__REQUIRED WORK__:
Use the source text on Galileo to answer these questions.
(a) Which publisher and year are given for Wade Rowland's book?
(b) According to the text, what lesson is impressed upon us?
(c) From which website does the text say a brief excerpt comes?

__SOURCE TEXT__:
Galileo’s Mistake

The title and basic ideas behind this post derive from Wade Rowland’s book Gailileo’s Mistake: The Archaeology of a Myth (Toronto: Thomas Allen Publishers, 2001).

Wade Rowland makes a very persuasive case against the popular lesson drawn from the story of Galileo Galilee’s confrontation with the Roman Catholic church. The accepted version has the great astronomer trying to get a vital scientific truth past a bunch of hidebound religious fanatics who believed that the earth is the center of the universe.

The lesson impressed upon us is that science trumps religion as the ultimate source of truth.

What the legend fails to delve into is the philosophical basis of Pope Urban’s objections to Galileo’s publication of his theory of the sun-centered universe. The Pope suspected that the sun was the center of the solar system as Galileo thought, but he was not about to overturn centuries of tradition without empirical proof.

Unfortunately, such proof was not available to Galileo, who had only a theory on hand. A brief excerpt from the Catholic Answers website explains why the majority of Galileo’s fellow scientists did not believe.

__EXTRACTED MATERIAL__:
Relaxed structures: Ni2AlAs

Biaxial strain was applied to Ni2AlAs in the (001) plane. Positive strain is tensile. Indices refer to the conventional cell of the ordered crystal (Pmn21). The atoms and the rest of the lattice relaxed, so that the only stress is the imposed one.

Ni2AlAs (Pmn21), relaxed in LDA (CP2K):
{"group": "Pmn2_1", "cell": {"a": 3.451, "b": 5.242, "c": 5.569}, "sites": [["Al", "2a", 0, 0.4387, 0.0948], ["As", "2a", 0, 0.9196, 0.4125], ["Ni", "2a", 0, 0.2542, 0.6788], ["Ni", "2a", 0, 0.7692, 0.8139]]}

Ni2AlAs (Pmn21), -0.8% biaxial strain in the (001) plane, relaxed in PBE (VASP):
{"group": "Pmn2_1", "cell": {"a": 3.483, "b": 5.35, "c": 5.785}, "sites": [["Al", "2a", 0, 0.4403, 0.0904], ["As", "2a", 0, 0.9227, 0.4161], ["Ni", "2a", 0, 0.2519, 0.6825], ["Ni", "2a", 0, 0.7683, 0.811]]}

Ni2AlAs (Pmn21), -0.8% biaxial strain in the (001) plane, relaxed in LDA (CP2K):
{"group": "Pmn2_1", "cell": {"a": 3.423, "b": 5.199, "c": 5.625}, "sites": [["Al", "2a", 0, 0.4384, 0.0925], ["As", "2a", 0, 0.9205, 0.4142], ["Ni", "2a", 0, 0.2544, 0.6801], ["Ni", "2a", 0, 0.7686, 0.8132]]}

Ni2AlAs (Pmn21), +0.8% biaxial strain in the (001) plane, relaxed in PBE (VASP):
{"group": "Pmn2_1", "cell": {"a": 3.539, "b": 5.436, "c": 5.677}, "sites": [["Al", "2a", 0, 0.4408, 0.095], ["As", "2a", 0, 0.9209, 0.4127], ["Ni", "2a", 0, 0.2514, 0.68], ["Ni", "2a", 0, 0.7693, 0.8123]]}

Ni2AlAs (Pmn21), +0.8% biaxial strain in the (001) plane, relaxed in LDA (CP2K):
{"group": "Pmn2_1", "cell": {"a": 3.478, "b": 5.283, "c": 5.516}, "sites": [["Al", "2a", 0, 0.4389, 0.0972], ["As", "2a", 0, 0.9189, 0.4107], ["Ni", "2a", 0, 0.2542, 0.6776], ["Ni", "2a", 0, 0.7696, 0.8145]]}

Ni2AlAs (Pmn21), +1.6% biaxial strain in the (001) plane, relaxed in PBE (VASP):
{"group": "Pmn2_1", "cell": {"a": 3.567, "b": 5.48, "c": 5.622}, "sites": [["Al", "2a", 0, 0.441, 0.0975], ["As", "2a", 0, 0.9201, 0.4108], ["Ni", "2a", 0, 0.2513, 0.6787], ["Ni", "2a", 0, 0.7697, 0.8129]]}

Ni2AlAs (Pmn21), +1.6% biaxial strain in the (001) plane, relaxed in LDA (CP2K):
{"group": "Pmn2_1", "cell": {"a": 3.505, "b": 5.325, "c": 5.46}, "sites": [["Al", "2a", 0, 0.4391, 0.0998], ["As", "2a", 0, 0.9182, 0.4086], ["Ni", "2a", 0, 0.254, 0.6763], ["Ni", "2a", 0, 0.7701, 0.8153]]}

Ni2AlAs (Pmn21), +1.6% biaxial strain in the (001) plane, other dimensions held, relaxed in PBE (VASP):
{"group": "Pmn2_1", "cell": {"a": 3.567, "b": 5.48, "c": 5.73}, "sites": [["Al", "2a", 0, 0.4422, 0.0944], ["As", "2a", 0, 0.9222, 0.4134], ["Ni", "2a", 0, 0.2499, 0.6814], ["Ni", "2a", 0, 0.7687, 0.8109]]}

Ni2AlAs (Pmn21), +1.6% biaxial strain in the (001) plane, other dimensions held, relaxed in LDA (CP2K):
{"group": "Pmn2_1", "cell": {"a": 3.505, "b": 5.325, "c": 5.571}, "sites": [["Al", "2a", 0, 0.4405, 0.0965], ["As", "2a", 0, 0.9202, 0.4114], ["Ni", "2a", 0, 0.2525, 0.6789], ["Ni", "2a", 0, 0.7692, 0.8132]]}
Relaxed structures: NiSi

The outermost plane of Ni on both faces of a (001) film of NiSi was replaced by Co, Pd or Pt. The film has 20 atoms in its cell. They relaxed, at the in-plane lattice that an earlier step gave it.

A (001) film of NiSi, about 14 Å thick, relaxed in PBEsol:
20
Lattice="5.1125 0 0 0 3.3554 0 0 0 25.7909" pbc="T T F"
Si 4.145 2.517 6.737
Ni 2.666 0.839 7.12
Ni 0.069 0.839 7.76
Si 1.63 2.517 8.237
Si 3.489 0.839 9.267
Ni 5.068 2.517 9.793
Ni 2.499 2.517 10.487
Si 0.908 0.839 11.037
Si 4.189 2.517 11.994
Ni 2.593 0.839 12.556
Ni 0.036 0.839 13.235
Si 1.633 2.517 13.797
Si 3.464 0.839 14.753
Ni 5.055 2.517 15.304
Ni 2.512 2.517 15.998
Si 0.932 0.839 16.523
Si 4.186 2.517 17.554
Ni 2.625 0.839 18.031
Ni 0.11 0.839 18.67
Si 1.589 2.517 19.054

A (001) film of NiSi, about 14 Å thick, with Co for the outermost Ni, relaxed in PBEsol:
20
Lattice="5.1125 0 0 0 3.3554 0 0 0 25.3201" pbc="T T F"
Si 4.073 2.517 6.578
Co 2.666 0.839 6.88
Ni 0.09 0.839 7.51
Si 1.642 2.517 7.985
Si 3.47 0.839 8.987
Ni 5.07 2.517 9.561
Ni 2.515 2.517 10.254
Si 0.919 0.839 10.8
Si 4.202 2.517 11.758
Ni 2.606 0.839 12.318
Ni 0.05 0.839 13.002
Si 1.646 2.517 13.562
Si 3.475 0.839 14.52
Ni 5.071 2.517 15.066
Ni 2.514 2.517 15.759
Si 0.914 0.839 16.333
Si 4.198 2.517 17.335
Ni 2.647 0.839 17.81
Co 0.11 0.839 18.44
Si 1.517 2.517 18.743

A (001) film of NiSi, about 14 Å thick, with Pd for the outermost Ni, relaxed in PBEsol:
20
Lattice="5.1125 0 0 0 3.3554 0 0 0 25.3201" pbc="T T F"
Si 4.427 2.517 6.246
Pd 2.65 0.839 6.675
Ni 0.043 0.839 7.553
Si 1.572 2.517 8.017
Si 3.466 0.839 9.017
Ni 5.032 2.517 9.579
Ni 2.471 2.517 10.229
Si 0.875 0.839 10.807
Si 4.154 2.517 11.763
Ni 2.564 0.839 12.309
Ni 0.007 0.839 13.011
Si 1.598 2.517 13.557
Si 3.432 0.839 14.513
Ni 5.028 2.517 15.091
Ni 2.475 2.517 15.742
Si 0.91 0.839 16.303
Si 4.128 2.517 17.303
Ni 2.599 0.839 17.767
Pd 0.093 0.839 18.645
Si 1.871 2.517 19.074

A (001) film of NiSi, about 14 Å thick, with Pt for the outermost Ni, relaxed in PBEsol:
20
Lattice="5.1125 0 0 0 3.3554 0 0 0 25.3201" pbc="T T F"
Si 4.373 2.517 6.158
Pt 2.643 0.839 6.724
Ni 0.042 0.839 7.486
Si 1.554 2.517 8.026
Si 3.498 0.839 9.024
Ni 5.037 2.517 9.575
Ni 2.482 2.517 10.219
Si 0.885 0.839 10.812
Si 4.165 2.517 11.765
Ni 2.576 0.839 12.305
Ni 0.02 0.839 13.015
Si 1.608 2.517 13.555
Si 3.441 0.839 14.508
Ni 5.039 2.517 15.101
Ni 2.481 2.517 15.745
Si 0.941 0.839 16.296
Si 4.11 2.517 17.294
Ni 2.598 0.839 17.834
Pt 0.087 0.839 18.596
Si 1.817 2.517 19.162
Relaxed structures: MgCu4In

In MgCu4In, every Mg atom was replaced by Li, Zn or Cd. Each began in the structure of MgCu4In, and the atoms and the lattice relaxed within its symmetry.

MgCu4In (F-43m), relaxed in r2SCAN (VASP):
{"group": "F-43m", "cell": {"a": 6.989}, "sites": [["Cu", "16e", 0.1253, 0.1253, 0.6253], ["In", "4c", 0.25, 0.25, 0.25], ["Mg", "4a", 0, 0, 0]]}

MgCu4In (F-43m), relaxed in PBEsol (VASP):
{"group": "F-43m", "cell": {"a": 6.963}, "sites": [["Cu", "16e", 0.1253, 0.1253, 0.6252], ["In", "4c", 0.25, 0.25, 0.25], ["Mg", "4a", 0, 0, 0]]}

LiCu4In (F-43m), relaxed in PBEsol (VASP):
{"group": "F-43m", "cell": {"a": 6.905}, "sites": [["Cu", "16e", 0.1253, 0.1253, 0.6253], ["In", "4c", 0.25, 0.25, 0.25], ["Li", "4a", 0, 0, 0]]}

ZnCu4In (F-43m), relaxed in PBEsol (VASP):
{"group": "F-43m", "cell": {"a": 6.877}, "sites": [["Cu", "16e", 0.1254, 0.1254, 0.6254], ["In", "4c", 0.25, 0.25, 0.25], ["Zn", "4a", 0, 0, 0]]}

CdCu4In (F-43m), relaxed in PBEsol (VASP):
{"group": "F-43m", "cell": {"a": 7.0}, "sites": [["Cd", "4a", 0, 0, 0], ["Cu", "16e", 0.1251, 0.1251, 0.6251], ["In", "4c", 0.25, 0.25, 0.25]]}

ZnCu4In (F-43m), held on the lattice of MgCu4In, relaxed in r2SCAN (VASP):
{"group": "F-43m", "cell": {"a": 6.989}, "sites": [["Cu", "16e", 0.1254, 0.1254, 0.6254], ["In", "4c", 0.25, 0.25, 0.25], ["Zn", "4a", 0, 0, 0]]}

ZnCu4In (F-43m), held on the lattice of MgCu4In, relaxed in PBEsol (VASP):
{"group": "F-43m", "cell": {"a": 6.963}, "sites": [["Cu", "16e", 0.1254, 0.1254, 0.6254], ["In", "4c", 0.25, 0.25, 0.25], ["Zn", "4a", 0, 0, 0]]}

Relaxed structures: Pd3Te2

One point defect at a time was put into Pd3Te2: Pd vacancy; Pd-on-Te antisite. The perfect cell has 35 atoms. Its lattice was held, and the atoms relaxed.

A neutral Pd vacancy in Pd3Te2 (R32), 35-atom cell, relaxed in r2SCAN:
34
Lattice="0 0 -8.0674 3.3981 -9.8094 2.6891 -6.7962 -7.8475 -2.6891" pbc="T T T"
Pd -5.13 -11.776 -8.062
Pd -4.252 -7.337 -8.067
Pd -1.735 -5.902 -8.076
Pd -0.839 -1.441 -8.077
Te -3.396 -9.81 -7.471
Te -0.007 -3.922 -7.485
Te -0.01 -11.772 -5.967
Te -3.399 -5.881 -5.964
Pd -0.847 -14.26 -5.38
Pd -4.213 -11.275 -5.368
Pd -1.725 -9.789 -5.367
Pd -4.235 -8.368 -5.371
Pd 2.551 -8.376 -5.389
Pd -0.823 -5.382 -5.388
Pd -0.822 -2.467 -5.385
Te -3.416 -13.777 -4.763
Te 0.023 -7.858 -4.762
Te -6.795 -7.846 -4.819
Te -3.399 -9.819 -3.271
Te 3.374 -9.773 -3.303
Te 0.005 -3.938 -3.276
Pd -4.242 -15.17 -2.679
Pd -1.74 -13.716 -2.686
Pd -4.237 -12.293 -2.678
Pd -0.806 -9.27 -2.675
Pd -5.142 -7.861 -2.693
Pd -0.811 -6.419 -2.704
Te 0.007 -11.753 -2.112
Te -3.407 -5.887 -2.103
Te -3.391 -13.739 -0.56
Te 0.023 -7.824 -0.613
Pd -0.837 -13.203 -0.007
Pd 1.666 -11.776 -0.006
Pd -0.818 -10.3 0.005

A neutral Pd vacancy in Pd3Te2 (R32), 35-atom cell, relaxed in PBEsol:
34
Lattice="0 0 -7.9449 3.3659 -9.7165 2.6483 -6.7318 -7.7732 -2.6483" pbc="T T T"
Pd -1.723 -5.843 -7.955
Pd -5.086 -11.659 -7.944
Pd -4.21 -7.262 -7.942
Pd -0.834 -1.418 -7.948
Te -3.361 -9.715 -7.391
Te -0.008 -3.88 -7.404
Te -0.014 -11.663 -5.843
Te -3.366 -5.828 -5.84
Pd -0.839 -14.131 -5.302
Pd -4.165 -11.169 -5.291
Pd -1.711 -9.695 -5.284
Pd -4.193 -8.297 -5.287
Pd 2.536 -8.293 -5.298
Pd -0.813 -5.325 -5.305
Pd -0.813 -2.444 -5.302
Te -3.394 -13.664 -4.734
Te 0.03 -7.782 -4.717
Te -3.366 -9.728 -3.187
Te 3.333 -9.665 -3.21
Te 0.009 -3.895 -3.194
Pd -1.731 -13.591 -2.652
Pd -0.801 -6.359 -2.66
Pd -4.194 -15.028 -2.644
Pd -4.196 -12.186 -2.644
Pd -0.797 -9.179 -2.636
Pd -5.101 -7.788 -2.645
Te 0.004 -11.646 -2.113
Te -3.374 -5.834 -2.106
Te 0 -0.001 -2.126
Te 0.027 -7.748 -0.577
Te -3.36 -13.605 -0.522
Pd -0.826 -13.075 -0.008
Pd 1.645 -11.666 -0.003
Pd -0.806 -10.206 0.004

A neutral Pd-on-Te antisite in Pd3Te2 (R32), 35-atom cell, relaxed in r2SCAN:
{"group": "R3", "cell": {"a": 17.981, "c": 8.067}, "sites": [["Pd", "3a", 0, 0, 0.7076], ["Pd", "9b", 0.0091, 0.5586, 0.6681], ["Pd", "9b", 0.0139, 0.3097, 0.6701], ["Pd", "9b", 0.058, 0.7978, 0.3345], ["Pd", "9b", 0.0624, 0.5468, 0.3363], ["Pd", "9b", 0.1041, 0.0388, 0.9932], ["Pd", "9b", 0.1577, 0.0237, 0.6676], ["Pd", "9b", 0.1674, 0.0862, 0.3339], ["Te", "3a", 0, 0, 0.2633], ["Te", "9b", 0.0467, 0.2345, 0.9304], ["Te", "9b", 0.0468, 0.2382, 0.4066], ["Te", "9b", 0.1421, 0.7143, 0.7382], ["Te", "9b", 0.1444, 0.7147, 0.2641]]}

A neutral Pd-on-Te antisite in Pd3Te2 (R32), 35-atom cell, relaxed in PBEsol:
{"group": "R3", "cell": {"a": 17.811, "c": 7.945}, "sites": [["Pd", "3a", 0, 0, 0.2992], ["Pd", "9b", 0.023, 0.1574, 0.3322], ["Pd", "9b", 0.038, 0.3572, 0.9962], ["Pd", "9b", 0.0386, 0.1032, 0.0078], ["Pd", "9b", 0.0812, 0.9137, 0.6666], ["Pd", "9b", 0.117, 0.7751, 0.6652], ["Pd", "9b", 0.131, 0.7244, 0.332], ["Pd", "9b", 0.1822, 0.7868, 0.997], ["Te", "3a", 0, 0, 0.7291], ["Te", "9b", 0.0473, 0.8088, 0.9329], ["Te", "9b", 0.0482, 0.8111, 0.3986], ["Te", "9b", 0.1418, 0.4284, 0.2638], ["Te", "9b", 0.1454, 0.4321, 0.7316]]}
Relaxed crystal structures

La2Rh9Ga6 (P6/mmm), relaxed in r2SCAN:
{"group": "P6/mmm", "cell": {"a": 9.805, "c": 3.766}, "sites": [["La", "2c", "1/3", "2/3", 0], ["Ga", "6j", 0.3199, 0, 0], ["Rh", "3g", 0.5, 0, 0.5], ["Rh", "6m", 0.1806, 0.3612, 0.5]]}

LaMgRh3Ga (P-6m2), relaxed in r2SCAN:
{"group": "P-6m2", "cell": {"a": 5.638, "c": 3.912}, "sites": [["La", "1a", 0, 0, 0], ["Ga", "1c", "1/3", "2/3", 0], ["Mg", "1e", "2/3", "1/3", 0], ["Rh", "3k", 0.4968, 0.5032, 0.5]]}
Relaxed crystal structures

BiInS2 (P21/m), relaxed in r2SCANh:
{"group": "P2_1/m", "cell": {"a": 6.401, "b": 4.028, "c": 9.002, "beta": 112.84}, "sites": [["Bi", "2e", 0.1878, 0.25, 0.0208], ["In", "2e", 0.7528, 0.25, 0.4809], ["S", "2e", 0.1691, 0.25, 0.6797], ["S", "2e", 0.3192, 0.25, 0.3416]]}

In5As3S3 (Cm), relaxed in r2SCAN:
{"group": "Cm", "cell": {"a": 7.157, "b": 12.571, "c": 7.308, "beta": 110.09}, "sites": [["In", "4b", 0, 0.3404, 0], ["In", "2a", 0.492, 0, 0.5401], ["In", "4b", 0.4941, 0.3364, 0.5283], ["As", "4b", 0.1061, 0.3327, 0.3854], ["As", "2a", 0.684, 0, 0.9123], ["S", "2a", 0.1145, 0, 0.4052], ["S", "4b", 0.6221, 0.3338, 0.8941]]}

__ANSWER FOR THIS EXERCISE__:
(a) Thomas Allen Publishers, 2001.
(b) That science trumps religion as the ultimate source of truth.
(c) The Catholic Answers website.